» **Task item**:
At the line containing "Computed values", begin retyping, and continue word for word until the records below run out.

── Records provided

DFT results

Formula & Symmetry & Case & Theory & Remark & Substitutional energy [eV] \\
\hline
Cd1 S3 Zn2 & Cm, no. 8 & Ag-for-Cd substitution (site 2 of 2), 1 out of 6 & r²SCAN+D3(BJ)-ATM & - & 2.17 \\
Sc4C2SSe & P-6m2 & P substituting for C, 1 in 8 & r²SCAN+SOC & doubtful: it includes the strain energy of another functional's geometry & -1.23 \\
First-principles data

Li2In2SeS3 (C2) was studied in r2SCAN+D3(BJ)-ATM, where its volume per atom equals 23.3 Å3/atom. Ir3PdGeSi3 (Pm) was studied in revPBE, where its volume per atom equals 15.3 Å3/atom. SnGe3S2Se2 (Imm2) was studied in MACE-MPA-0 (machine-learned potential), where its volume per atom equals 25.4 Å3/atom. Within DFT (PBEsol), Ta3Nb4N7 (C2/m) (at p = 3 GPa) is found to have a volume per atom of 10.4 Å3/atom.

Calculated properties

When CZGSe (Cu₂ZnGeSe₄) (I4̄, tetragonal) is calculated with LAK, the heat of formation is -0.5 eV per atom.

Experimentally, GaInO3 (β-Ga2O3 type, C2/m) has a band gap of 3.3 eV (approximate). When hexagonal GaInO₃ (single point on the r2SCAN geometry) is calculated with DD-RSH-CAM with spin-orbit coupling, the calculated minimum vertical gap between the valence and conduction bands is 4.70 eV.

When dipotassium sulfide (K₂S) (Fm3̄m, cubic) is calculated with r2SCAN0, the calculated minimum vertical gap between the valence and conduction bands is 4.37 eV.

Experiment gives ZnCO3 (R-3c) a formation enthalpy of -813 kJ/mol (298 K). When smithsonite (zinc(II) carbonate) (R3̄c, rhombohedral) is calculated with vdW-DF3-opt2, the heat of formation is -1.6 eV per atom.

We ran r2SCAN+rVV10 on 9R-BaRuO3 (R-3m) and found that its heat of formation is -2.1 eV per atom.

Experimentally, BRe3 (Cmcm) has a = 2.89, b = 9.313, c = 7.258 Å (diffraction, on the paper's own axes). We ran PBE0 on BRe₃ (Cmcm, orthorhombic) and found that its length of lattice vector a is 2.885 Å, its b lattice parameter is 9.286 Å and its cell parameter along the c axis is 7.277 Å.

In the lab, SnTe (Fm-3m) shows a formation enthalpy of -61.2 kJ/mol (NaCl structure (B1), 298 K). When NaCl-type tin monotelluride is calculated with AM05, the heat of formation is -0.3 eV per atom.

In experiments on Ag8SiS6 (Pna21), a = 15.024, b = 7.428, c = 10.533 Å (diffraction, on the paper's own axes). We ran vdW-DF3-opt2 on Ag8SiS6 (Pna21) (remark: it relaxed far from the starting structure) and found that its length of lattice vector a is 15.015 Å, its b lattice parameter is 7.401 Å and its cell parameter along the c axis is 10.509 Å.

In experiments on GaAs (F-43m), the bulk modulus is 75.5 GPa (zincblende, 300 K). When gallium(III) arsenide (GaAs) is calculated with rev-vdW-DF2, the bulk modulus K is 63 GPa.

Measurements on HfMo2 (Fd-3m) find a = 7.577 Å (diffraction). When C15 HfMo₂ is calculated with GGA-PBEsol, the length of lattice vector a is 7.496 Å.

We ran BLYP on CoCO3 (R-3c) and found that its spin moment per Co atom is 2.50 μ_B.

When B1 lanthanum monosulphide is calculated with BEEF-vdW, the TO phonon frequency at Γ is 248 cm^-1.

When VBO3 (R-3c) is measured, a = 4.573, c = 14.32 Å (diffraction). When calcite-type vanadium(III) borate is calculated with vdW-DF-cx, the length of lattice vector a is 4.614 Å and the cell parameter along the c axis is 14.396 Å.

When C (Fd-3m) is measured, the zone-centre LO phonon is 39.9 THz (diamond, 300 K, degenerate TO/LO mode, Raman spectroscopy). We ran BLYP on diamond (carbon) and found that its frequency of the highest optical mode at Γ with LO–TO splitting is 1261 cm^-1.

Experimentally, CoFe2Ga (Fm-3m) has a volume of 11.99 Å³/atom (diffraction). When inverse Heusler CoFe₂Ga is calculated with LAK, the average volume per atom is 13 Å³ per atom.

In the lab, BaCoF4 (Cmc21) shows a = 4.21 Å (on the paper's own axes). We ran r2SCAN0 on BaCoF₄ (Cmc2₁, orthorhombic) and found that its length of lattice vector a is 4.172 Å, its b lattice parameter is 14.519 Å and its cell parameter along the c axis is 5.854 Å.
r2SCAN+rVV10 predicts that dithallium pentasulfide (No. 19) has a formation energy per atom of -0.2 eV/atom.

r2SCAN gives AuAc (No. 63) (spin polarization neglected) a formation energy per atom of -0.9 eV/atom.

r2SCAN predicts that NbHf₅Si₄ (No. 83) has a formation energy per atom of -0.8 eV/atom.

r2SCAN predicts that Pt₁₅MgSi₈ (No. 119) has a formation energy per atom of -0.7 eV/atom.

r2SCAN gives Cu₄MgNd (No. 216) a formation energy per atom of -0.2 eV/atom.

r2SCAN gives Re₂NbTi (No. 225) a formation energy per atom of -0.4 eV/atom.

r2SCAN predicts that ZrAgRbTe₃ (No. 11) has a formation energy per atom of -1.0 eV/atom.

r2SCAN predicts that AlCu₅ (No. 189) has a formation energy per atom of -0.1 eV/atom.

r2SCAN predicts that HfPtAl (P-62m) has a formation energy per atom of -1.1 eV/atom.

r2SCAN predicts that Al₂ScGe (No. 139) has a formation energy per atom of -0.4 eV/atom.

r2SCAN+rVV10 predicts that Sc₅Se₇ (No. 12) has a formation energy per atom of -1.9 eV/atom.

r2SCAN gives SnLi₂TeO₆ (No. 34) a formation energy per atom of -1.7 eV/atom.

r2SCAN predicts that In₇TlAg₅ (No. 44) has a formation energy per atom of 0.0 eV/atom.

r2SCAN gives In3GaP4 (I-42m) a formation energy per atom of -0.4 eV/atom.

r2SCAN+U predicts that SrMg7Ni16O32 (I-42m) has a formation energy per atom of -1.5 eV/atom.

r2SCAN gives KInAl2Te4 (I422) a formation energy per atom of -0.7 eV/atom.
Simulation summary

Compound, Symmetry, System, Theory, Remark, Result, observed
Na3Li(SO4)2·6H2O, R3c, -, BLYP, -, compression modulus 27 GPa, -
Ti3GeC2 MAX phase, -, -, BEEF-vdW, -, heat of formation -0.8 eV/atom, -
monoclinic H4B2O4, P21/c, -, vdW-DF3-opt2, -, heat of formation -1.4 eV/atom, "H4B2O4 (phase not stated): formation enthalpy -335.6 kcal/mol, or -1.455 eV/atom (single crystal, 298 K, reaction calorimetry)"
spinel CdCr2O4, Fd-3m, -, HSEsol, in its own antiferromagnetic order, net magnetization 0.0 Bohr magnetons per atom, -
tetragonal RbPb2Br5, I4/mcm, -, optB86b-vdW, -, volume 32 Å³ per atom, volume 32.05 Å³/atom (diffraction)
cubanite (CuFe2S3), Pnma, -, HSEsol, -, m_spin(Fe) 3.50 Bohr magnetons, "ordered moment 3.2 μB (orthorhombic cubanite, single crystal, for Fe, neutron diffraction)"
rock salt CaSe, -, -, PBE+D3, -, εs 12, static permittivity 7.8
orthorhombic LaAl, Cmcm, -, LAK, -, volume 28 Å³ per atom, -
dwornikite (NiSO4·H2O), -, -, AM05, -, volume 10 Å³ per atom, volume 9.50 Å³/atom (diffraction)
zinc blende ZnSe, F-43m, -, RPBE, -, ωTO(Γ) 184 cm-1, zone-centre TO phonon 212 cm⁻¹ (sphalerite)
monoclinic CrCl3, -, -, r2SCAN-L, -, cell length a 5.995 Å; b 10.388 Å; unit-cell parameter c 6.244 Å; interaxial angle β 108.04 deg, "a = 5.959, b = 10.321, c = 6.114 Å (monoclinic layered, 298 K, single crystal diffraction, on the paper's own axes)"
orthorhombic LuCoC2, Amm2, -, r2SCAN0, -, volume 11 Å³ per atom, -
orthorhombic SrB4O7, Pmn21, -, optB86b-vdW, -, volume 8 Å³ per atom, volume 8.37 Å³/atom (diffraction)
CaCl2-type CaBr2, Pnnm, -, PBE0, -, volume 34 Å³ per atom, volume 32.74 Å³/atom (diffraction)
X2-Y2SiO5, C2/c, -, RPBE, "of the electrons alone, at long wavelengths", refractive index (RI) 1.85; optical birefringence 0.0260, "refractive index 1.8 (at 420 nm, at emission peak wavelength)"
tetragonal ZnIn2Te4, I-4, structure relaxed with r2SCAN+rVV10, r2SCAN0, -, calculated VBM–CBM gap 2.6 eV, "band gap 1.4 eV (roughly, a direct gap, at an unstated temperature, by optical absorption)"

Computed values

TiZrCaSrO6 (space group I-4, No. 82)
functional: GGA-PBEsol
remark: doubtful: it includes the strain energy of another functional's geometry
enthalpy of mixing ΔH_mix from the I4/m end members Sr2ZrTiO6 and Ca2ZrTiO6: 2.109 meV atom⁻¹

────

» **Reply**:
Computed values

TiZrCaSrO6 (space group I-4, No. 82)
functional: GGA-PBEsol
remark: doubtful: it includes the strain energy of another functional's geometry
enthalpy of mixing ΔH_mix from the I4/m end members Sr2ZrTiO6 and Ca2ZrTiO6: 2.109 meV atom⁻¹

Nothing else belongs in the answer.